WHAT YOU ARE ASKED TO DO —
Scan the entries for the word "estimate", and copy every line where it appears.
(PROVIDED INFORMATION begins)
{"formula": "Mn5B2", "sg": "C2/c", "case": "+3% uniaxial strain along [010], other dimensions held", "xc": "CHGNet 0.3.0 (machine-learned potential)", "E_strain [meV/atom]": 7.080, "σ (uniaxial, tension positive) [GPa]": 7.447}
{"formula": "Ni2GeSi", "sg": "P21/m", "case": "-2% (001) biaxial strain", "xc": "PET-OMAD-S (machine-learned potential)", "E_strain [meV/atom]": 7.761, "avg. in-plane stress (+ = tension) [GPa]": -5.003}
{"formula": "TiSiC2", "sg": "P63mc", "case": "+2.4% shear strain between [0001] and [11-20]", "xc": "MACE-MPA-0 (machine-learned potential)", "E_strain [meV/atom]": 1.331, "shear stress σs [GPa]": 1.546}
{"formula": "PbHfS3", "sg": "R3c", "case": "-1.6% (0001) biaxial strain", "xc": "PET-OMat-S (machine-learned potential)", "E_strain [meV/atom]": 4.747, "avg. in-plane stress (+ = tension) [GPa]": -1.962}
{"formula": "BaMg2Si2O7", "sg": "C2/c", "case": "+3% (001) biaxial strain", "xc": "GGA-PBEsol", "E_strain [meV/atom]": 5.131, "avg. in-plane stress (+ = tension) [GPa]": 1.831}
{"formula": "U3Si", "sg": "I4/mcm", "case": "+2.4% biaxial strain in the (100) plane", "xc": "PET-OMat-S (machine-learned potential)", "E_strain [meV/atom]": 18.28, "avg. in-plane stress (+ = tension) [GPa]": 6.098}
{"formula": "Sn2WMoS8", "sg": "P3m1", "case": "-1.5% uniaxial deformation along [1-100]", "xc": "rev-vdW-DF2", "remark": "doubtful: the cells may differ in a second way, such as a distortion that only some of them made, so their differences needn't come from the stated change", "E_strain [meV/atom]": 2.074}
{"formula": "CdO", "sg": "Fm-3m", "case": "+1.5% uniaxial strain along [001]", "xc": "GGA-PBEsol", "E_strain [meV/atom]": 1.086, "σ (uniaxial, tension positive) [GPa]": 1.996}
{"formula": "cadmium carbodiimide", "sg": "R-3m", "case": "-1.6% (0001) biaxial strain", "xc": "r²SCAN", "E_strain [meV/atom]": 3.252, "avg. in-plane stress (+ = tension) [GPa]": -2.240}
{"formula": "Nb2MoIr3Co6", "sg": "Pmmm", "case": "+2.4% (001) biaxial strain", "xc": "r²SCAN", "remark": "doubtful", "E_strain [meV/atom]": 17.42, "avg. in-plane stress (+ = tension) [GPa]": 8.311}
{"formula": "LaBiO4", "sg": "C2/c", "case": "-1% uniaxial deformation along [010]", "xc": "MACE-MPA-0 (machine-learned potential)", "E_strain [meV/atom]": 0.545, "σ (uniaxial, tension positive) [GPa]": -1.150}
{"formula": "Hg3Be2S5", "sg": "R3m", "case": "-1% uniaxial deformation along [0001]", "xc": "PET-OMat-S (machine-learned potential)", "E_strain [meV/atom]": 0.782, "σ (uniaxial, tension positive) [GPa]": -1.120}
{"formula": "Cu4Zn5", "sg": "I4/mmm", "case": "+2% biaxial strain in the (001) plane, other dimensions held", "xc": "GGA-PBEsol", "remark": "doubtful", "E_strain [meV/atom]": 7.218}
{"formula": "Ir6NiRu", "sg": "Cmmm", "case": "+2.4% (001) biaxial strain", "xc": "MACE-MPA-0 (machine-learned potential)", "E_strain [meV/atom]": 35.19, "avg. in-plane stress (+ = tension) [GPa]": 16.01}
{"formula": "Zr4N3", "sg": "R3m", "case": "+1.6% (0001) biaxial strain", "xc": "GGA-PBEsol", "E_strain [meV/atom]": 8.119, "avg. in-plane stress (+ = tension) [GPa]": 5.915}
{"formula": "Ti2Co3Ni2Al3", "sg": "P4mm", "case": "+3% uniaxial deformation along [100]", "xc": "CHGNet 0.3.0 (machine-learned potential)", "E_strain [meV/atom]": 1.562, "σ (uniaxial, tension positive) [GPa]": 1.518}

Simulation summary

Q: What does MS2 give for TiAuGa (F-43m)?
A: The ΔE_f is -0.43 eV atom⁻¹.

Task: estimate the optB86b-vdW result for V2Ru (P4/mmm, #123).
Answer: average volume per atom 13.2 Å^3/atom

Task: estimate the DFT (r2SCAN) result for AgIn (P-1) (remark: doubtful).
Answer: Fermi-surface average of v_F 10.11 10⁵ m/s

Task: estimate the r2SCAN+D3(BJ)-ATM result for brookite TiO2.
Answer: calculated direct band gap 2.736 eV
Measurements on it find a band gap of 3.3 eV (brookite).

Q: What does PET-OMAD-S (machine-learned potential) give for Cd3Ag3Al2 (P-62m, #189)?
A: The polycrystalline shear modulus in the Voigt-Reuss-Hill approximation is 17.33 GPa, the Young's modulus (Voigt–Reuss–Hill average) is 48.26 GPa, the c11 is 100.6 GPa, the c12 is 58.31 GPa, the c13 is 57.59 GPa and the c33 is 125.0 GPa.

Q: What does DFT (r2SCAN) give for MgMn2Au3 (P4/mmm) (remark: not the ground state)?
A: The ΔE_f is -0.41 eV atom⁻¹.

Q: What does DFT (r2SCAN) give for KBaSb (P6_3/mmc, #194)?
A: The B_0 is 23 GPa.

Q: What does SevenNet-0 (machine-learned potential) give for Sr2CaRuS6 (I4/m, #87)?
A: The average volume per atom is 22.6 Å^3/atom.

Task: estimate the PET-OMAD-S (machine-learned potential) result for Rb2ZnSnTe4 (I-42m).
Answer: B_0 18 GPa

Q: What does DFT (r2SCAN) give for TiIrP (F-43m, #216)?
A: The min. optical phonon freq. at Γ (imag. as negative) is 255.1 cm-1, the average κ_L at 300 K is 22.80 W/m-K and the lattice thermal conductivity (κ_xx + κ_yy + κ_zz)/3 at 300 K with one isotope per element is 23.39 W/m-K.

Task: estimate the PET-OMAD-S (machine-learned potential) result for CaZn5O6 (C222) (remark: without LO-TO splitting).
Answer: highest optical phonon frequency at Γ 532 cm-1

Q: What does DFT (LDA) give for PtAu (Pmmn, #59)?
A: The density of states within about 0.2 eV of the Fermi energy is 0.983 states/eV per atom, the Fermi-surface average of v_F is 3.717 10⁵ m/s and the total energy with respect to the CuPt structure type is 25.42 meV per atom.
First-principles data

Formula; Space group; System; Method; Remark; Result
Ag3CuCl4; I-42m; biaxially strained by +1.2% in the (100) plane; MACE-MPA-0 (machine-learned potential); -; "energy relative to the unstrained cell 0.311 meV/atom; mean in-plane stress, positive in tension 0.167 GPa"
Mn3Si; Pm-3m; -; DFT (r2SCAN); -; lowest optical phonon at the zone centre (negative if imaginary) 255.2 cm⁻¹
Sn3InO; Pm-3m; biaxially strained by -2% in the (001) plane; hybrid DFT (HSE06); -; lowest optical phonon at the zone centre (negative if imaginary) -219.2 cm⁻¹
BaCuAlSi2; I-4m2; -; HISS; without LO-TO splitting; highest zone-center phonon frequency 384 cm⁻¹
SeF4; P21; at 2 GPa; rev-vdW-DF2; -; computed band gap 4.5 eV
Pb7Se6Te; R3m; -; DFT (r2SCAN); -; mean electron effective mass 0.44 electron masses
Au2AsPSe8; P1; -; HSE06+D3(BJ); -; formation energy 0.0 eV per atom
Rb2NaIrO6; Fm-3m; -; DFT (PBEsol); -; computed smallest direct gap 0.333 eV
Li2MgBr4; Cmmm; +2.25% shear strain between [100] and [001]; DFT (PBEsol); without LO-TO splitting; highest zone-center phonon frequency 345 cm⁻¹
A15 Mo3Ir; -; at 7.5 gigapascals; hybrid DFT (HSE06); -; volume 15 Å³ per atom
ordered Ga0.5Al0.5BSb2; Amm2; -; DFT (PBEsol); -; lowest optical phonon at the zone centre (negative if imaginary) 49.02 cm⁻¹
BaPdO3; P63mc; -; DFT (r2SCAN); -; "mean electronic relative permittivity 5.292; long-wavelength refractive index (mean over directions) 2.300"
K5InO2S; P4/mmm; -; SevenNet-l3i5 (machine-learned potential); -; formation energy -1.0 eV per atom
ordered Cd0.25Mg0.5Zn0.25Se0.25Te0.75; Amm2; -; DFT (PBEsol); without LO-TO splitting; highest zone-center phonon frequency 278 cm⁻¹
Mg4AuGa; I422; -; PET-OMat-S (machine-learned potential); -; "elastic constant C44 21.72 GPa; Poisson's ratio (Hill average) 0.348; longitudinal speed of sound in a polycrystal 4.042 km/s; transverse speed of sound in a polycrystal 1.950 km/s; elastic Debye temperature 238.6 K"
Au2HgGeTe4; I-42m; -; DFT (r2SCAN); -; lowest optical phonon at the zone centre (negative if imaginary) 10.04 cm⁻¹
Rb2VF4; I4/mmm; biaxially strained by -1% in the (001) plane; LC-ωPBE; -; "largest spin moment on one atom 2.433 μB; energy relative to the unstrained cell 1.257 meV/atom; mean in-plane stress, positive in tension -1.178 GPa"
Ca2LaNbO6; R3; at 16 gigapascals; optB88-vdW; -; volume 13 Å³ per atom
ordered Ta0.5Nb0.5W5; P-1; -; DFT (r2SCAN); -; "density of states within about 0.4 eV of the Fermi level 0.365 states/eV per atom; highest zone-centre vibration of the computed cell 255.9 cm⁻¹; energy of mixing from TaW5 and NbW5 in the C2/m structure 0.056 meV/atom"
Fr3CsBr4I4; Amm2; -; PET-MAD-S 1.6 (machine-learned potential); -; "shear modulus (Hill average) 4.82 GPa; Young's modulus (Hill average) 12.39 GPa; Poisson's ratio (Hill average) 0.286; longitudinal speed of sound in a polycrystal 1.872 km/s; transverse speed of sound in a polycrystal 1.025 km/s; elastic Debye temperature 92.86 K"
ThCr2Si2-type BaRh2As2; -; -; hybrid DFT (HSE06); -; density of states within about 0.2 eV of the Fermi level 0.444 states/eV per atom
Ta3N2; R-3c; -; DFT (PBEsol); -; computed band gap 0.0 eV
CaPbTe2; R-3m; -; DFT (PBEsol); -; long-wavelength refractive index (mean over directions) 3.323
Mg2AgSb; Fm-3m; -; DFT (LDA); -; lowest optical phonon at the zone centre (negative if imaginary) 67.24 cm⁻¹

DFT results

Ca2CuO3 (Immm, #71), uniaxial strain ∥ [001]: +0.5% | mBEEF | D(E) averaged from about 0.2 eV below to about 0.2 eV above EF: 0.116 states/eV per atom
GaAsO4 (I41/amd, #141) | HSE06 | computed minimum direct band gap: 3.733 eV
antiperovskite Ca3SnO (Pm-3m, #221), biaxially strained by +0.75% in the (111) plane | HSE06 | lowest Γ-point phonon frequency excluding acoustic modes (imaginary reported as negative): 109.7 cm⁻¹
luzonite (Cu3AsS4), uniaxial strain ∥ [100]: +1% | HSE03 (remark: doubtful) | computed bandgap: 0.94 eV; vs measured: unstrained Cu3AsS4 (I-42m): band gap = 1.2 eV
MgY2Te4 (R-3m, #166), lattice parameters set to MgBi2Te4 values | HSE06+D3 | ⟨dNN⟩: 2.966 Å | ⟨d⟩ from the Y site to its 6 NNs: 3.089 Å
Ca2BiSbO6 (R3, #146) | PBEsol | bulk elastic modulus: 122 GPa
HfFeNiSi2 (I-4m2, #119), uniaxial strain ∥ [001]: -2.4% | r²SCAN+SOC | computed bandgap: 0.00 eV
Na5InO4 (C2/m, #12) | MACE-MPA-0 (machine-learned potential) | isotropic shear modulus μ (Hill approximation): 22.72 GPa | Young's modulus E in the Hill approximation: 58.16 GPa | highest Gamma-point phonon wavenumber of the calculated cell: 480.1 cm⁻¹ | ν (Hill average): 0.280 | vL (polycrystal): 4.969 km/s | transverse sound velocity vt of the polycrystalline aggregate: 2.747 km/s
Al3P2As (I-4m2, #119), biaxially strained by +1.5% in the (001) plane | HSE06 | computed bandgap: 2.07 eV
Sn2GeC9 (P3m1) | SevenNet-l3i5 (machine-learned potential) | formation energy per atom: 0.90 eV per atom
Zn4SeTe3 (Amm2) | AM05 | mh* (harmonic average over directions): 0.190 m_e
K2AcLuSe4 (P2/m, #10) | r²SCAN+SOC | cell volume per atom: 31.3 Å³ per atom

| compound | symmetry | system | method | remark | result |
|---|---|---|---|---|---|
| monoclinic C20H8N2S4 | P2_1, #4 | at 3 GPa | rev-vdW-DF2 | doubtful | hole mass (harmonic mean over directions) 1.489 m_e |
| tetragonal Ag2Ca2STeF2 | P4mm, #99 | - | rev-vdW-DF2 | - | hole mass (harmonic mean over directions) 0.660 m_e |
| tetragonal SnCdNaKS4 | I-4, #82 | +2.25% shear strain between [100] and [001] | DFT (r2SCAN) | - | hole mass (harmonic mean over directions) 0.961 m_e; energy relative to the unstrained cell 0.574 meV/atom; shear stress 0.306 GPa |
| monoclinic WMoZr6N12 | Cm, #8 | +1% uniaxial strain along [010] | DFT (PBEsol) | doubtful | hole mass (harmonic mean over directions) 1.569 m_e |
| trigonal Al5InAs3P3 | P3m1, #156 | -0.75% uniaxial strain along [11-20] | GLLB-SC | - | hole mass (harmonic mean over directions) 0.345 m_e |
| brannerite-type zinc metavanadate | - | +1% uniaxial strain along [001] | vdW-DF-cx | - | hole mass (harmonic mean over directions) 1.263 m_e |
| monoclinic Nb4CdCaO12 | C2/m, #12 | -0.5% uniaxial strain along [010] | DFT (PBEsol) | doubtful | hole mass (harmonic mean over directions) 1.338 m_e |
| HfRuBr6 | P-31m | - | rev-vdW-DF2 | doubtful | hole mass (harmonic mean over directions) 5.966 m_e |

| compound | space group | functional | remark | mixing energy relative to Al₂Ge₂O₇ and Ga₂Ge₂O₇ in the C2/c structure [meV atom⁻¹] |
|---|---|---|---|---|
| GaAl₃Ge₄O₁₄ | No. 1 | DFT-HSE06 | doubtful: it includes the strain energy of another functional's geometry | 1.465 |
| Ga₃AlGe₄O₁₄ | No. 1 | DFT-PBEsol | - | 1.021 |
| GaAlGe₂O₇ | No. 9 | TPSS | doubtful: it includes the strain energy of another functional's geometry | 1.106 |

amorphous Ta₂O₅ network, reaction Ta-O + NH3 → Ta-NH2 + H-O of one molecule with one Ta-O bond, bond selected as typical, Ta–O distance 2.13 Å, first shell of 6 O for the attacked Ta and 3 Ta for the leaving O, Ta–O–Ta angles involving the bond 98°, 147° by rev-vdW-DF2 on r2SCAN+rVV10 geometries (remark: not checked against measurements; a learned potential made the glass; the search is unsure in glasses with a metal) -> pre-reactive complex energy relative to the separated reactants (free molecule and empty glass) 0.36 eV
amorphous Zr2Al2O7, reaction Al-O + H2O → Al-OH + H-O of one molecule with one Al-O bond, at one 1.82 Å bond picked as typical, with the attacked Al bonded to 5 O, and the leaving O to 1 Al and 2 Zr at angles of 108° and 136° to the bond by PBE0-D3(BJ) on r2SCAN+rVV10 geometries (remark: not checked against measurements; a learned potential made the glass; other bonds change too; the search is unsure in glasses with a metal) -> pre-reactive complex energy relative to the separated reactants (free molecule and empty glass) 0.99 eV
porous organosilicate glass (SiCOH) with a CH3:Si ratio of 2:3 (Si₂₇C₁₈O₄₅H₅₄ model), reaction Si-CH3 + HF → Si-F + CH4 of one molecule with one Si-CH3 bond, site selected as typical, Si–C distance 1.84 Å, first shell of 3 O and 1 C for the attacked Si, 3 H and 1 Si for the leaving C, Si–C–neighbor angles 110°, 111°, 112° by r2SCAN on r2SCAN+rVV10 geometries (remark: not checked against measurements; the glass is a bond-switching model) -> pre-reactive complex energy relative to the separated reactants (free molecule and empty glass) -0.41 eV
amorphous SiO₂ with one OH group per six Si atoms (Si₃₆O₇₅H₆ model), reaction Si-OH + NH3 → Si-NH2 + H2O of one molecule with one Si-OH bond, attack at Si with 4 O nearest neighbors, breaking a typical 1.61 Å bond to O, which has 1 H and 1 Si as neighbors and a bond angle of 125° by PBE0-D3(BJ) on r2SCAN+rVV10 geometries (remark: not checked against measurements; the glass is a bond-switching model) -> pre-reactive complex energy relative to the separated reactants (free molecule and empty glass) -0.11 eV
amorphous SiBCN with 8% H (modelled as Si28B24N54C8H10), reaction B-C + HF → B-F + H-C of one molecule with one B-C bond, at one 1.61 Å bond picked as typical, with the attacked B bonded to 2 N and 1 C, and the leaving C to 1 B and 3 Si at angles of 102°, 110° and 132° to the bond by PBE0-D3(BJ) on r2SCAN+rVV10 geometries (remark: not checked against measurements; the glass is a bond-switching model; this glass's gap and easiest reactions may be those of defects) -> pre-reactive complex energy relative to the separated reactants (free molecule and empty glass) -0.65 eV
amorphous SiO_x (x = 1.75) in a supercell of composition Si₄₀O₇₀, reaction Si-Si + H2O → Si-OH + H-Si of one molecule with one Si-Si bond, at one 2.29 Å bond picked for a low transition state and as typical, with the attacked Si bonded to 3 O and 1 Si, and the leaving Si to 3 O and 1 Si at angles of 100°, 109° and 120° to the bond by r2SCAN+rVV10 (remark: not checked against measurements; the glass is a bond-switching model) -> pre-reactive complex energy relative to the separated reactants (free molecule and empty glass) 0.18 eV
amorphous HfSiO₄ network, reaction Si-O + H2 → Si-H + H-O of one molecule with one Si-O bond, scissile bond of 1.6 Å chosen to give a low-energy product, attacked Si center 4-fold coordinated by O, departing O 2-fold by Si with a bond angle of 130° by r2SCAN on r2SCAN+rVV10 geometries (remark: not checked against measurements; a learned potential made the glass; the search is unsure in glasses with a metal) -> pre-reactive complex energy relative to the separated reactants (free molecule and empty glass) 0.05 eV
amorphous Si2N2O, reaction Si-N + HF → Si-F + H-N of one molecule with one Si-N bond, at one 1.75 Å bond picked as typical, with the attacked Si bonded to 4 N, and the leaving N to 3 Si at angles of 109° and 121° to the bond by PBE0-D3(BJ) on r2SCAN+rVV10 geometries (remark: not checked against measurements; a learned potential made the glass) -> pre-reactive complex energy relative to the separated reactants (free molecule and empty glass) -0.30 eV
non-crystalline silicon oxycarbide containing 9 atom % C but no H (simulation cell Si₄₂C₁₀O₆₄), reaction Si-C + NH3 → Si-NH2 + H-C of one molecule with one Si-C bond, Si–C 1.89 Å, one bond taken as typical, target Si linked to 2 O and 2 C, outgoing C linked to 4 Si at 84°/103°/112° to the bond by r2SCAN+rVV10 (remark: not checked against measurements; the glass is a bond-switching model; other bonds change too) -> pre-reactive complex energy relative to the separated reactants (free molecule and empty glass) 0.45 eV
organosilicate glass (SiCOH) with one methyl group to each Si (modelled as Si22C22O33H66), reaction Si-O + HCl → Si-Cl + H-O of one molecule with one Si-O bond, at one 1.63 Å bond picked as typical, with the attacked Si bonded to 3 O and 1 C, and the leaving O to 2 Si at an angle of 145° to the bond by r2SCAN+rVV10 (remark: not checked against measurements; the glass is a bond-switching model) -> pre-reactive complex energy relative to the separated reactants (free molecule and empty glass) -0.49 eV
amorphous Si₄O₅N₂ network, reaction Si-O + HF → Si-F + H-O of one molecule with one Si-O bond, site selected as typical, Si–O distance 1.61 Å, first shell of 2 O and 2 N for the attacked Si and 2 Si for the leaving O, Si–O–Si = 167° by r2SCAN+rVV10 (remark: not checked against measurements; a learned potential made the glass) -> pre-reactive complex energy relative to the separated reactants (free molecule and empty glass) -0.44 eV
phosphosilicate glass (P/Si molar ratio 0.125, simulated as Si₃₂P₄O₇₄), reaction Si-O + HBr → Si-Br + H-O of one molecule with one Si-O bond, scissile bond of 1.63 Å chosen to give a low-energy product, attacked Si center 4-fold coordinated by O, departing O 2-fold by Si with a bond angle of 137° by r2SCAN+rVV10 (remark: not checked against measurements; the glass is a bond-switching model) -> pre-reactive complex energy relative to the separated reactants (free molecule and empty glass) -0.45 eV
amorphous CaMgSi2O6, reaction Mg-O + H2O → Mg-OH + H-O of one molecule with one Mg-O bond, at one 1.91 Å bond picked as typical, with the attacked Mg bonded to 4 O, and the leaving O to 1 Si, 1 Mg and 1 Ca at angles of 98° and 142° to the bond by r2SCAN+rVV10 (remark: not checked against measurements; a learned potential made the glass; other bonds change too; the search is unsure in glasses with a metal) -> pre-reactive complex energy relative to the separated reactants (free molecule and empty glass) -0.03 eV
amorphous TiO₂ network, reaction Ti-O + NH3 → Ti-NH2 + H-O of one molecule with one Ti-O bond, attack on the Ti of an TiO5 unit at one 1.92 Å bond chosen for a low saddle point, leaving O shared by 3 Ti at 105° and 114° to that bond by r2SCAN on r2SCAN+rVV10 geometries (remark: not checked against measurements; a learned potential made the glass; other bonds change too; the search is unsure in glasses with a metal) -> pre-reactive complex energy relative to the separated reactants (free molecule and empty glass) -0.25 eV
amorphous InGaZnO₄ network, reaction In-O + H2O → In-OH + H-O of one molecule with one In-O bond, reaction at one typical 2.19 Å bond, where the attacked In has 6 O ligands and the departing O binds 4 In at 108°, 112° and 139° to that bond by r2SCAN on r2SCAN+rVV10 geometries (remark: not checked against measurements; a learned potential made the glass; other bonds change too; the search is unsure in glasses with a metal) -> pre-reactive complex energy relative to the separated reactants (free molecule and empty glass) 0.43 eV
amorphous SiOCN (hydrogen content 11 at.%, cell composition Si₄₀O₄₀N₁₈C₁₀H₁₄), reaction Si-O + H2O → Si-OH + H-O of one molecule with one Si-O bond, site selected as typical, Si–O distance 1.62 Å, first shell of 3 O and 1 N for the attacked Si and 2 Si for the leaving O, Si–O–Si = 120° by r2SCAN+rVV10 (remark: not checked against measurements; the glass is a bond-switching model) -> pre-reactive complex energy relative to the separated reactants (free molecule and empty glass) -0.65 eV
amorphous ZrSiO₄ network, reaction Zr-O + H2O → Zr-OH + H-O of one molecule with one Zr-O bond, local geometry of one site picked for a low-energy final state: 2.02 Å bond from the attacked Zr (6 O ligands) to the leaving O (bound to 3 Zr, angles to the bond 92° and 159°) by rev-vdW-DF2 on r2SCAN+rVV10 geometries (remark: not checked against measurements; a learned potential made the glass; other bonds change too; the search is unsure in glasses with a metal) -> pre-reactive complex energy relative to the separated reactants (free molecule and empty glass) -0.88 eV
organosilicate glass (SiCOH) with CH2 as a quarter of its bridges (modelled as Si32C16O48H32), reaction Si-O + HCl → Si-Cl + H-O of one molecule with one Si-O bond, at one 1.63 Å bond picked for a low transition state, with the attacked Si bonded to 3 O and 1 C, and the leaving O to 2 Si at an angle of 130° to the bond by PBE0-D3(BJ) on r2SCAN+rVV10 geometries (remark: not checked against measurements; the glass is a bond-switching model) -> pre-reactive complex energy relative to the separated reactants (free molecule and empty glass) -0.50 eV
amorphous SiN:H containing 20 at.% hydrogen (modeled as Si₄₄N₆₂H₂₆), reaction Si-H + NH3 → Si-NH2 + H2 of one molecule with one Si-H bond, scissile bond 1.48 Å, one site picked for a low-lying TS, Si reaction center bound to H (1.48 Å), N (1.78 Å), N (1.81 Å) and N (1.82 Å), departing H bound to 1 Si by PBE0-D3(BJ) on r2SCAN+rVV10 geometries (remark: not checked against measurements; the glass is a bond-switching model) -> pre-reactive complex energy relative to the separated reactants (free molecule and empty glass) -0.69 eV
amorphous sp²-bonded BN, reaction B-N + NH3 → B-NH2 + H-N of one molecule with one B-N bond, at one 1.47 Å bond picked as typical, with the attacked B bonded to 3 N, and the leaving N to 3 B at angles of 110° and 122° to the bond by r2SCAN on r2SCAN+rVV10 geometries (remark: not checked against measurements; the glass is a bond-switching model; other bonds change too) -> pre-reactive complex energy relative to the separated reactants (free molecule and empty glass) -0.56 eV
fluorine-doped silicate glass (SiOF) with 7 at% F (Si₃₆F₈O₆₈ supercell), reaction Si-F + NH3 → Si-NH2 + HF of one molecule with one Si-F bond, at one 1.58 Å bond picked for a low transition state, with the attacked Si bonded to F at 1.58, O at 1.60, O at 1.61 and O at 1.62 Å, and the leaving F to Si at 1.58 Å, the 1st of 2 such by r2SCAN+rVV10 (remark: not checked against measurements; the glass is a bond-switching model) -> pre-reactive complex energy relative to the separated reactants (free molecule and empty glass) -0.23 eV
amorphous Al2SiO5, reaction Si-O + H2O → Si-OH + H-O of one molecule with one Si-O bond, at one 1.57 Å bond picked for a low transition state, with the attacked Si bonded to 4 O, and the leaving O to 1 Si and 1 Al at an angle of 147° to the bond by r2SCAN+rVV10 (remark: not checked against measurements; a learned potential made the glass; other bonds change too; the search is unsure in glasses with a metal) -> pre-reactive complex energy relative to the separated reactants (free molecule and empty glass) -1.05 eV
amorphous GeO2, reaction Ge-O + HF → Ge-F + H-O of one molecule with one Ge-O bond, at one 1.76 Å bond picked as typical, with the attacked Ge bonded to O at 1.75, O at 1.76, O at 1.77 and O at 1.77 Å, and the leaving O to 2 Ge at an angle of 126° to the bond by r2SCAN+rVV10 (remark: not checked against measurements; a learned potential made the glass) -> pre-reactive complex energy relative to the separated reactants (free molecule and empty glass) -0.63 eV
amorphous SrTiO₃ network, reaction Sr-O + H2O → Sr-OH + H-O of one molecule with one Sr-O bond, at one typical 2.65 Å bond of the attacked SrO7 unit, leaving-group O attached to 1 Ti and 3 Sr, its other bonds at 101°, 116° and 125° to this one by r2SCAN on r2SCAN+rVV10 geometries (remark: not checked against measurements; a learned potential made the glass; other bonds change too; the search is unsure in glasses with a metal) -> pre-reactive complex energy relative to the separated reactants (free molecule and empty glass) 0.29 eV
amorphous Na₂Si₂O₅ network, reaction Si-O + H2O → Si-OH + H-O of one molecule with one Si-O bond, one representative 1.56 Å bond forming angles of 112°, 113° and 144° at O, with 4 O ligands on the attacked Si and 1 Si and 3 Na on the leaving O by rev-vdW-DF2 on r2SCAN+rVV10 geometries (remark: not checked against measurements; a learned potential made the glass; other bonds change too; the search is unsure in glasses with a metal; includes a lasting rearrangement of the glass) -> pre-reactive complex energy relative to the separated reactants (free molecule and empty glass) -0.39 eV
(PROVIDED INFORMATION ends)
ANSWER TO THIS TASK —
Task: estimate the optB86b-vdW result for V2Ru (P4/mmm, #123).
Task: estimate the DFT (r2SCAN) result for AgIn (P-1) (remark: doubtful).
Task: estimate the r2SCAN+D3(BJ)-ATM result for brookite TiO2.
Task: estimate the PET-OMAD-S (machine-learned potential) result for Rb2ZnSnTe4 (I-42m).
Task: estimate the PET-OMAD-S (machine-learned potential) result for CaZn5O6 (C222) (remark: without LO-TO splitting).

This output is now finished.